## What the exercise asks
The listing below holds a line with "First-principles data" and a line with "According to r2SCAN+rVV10, rhombohedral". Reproduce those two lines exactly, plus everything between them.

## Recorded information
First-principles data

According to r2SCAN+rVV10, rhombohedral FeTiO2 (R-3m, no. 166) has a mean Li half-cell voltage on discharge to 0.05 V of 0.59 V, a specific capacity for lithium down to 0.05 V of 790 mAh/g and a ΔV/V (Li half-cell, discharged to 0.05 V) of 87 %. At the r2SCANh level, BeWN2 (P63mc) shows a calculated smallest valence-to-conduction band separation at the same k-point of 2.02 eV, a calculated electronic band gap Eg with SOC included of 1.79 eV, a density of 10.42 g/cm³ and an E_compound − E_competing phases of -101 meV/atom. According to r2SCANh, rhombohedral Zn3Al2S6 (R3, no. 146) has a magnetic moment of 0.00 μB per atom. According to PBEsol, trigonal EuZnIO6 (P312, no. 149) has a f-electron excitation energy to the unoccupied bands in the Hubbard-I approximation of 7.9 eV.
...
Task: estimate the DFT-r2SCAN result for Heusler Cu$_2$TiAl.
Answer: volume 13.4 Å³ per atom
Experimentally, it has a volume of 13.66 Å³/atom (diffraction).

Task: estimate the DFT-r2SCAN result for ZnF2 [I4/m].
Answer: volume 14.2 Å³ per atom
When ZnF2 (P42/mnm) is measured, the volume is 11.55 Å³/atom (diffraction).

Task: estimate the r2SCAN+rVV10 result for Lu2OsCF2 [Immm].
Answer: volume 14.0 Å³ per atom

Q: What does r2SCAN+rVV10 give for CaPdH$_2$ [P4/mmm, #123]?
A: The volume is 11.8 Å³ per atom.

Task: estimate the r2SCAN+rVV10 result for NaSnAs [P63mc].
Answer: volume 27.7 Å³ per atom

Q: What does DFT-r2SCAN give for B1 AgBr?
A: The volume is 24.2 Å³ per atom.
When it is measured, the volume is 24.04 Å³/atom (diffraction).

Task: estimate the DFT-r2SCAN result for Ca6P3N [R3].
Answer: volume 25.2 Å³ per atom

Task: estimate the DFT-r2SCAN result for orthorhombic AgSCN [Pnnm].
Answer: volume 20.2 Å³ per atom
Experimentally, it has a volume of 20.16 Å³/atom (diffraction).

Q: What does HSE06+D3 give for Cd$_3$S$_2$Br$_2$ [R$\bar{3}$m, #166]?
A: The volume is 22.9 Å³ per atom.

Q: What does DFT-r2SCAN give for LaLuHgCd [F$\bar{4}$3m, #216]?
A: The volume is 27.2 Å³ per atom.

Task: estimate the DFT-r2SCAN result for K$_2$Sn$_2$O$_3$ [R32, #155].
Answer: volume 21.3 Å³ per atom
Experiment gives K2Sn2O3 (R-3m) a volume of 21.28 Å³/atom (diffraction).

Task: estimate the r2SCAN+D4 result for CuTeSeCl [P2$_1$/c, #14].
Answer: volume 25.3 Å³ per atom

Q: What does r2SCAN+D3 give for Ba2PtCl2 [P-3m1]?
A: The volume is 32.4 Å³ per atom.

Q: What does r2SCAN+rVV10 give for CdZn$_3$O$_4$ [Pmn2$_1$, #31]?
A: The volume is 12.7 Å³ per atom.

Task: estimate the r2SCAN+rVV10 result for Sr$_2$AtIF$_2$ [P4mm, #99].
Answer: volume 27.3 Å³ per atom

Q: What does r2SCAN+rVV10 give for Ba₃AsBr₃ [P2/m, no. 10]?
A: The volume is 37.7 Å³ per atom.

## Your solution
First-principles data

According to r2SCAN+rVV10, rhombohedral FeTiO2 (R-3m, no. 166) has a mean Li half-cell voltage on discharge to 0.05 V of 0.59 V, a specific capacity for lithium down to 0.05 V of 790 mAh/g and a ΔV/V (Li half-cell, discharged to 0.05 V) of 87 %. At the r2SCANh level, BeWN2 (P63mc) shows a calculated smallest valence-to-conduction band separation at the same k-point of 2.02 eV, a calculated electronic band gap Eg with SOC included of 1.79 eV, a density of 10.42 g/cm³ and an E_compound − E_competing phases of -101 meV/atom. According to r2SCANh, rhombohedral Zn3Al2S6 (R3, no. 146) has a magnetic moment of 0.00 μB per atom. According to PBEsol, trigonal EuZnIO6 (P312, no. 149) has a f-electron excitation energy to the unoccupied bands in the Hubbard-I approximation of 7.9 eV.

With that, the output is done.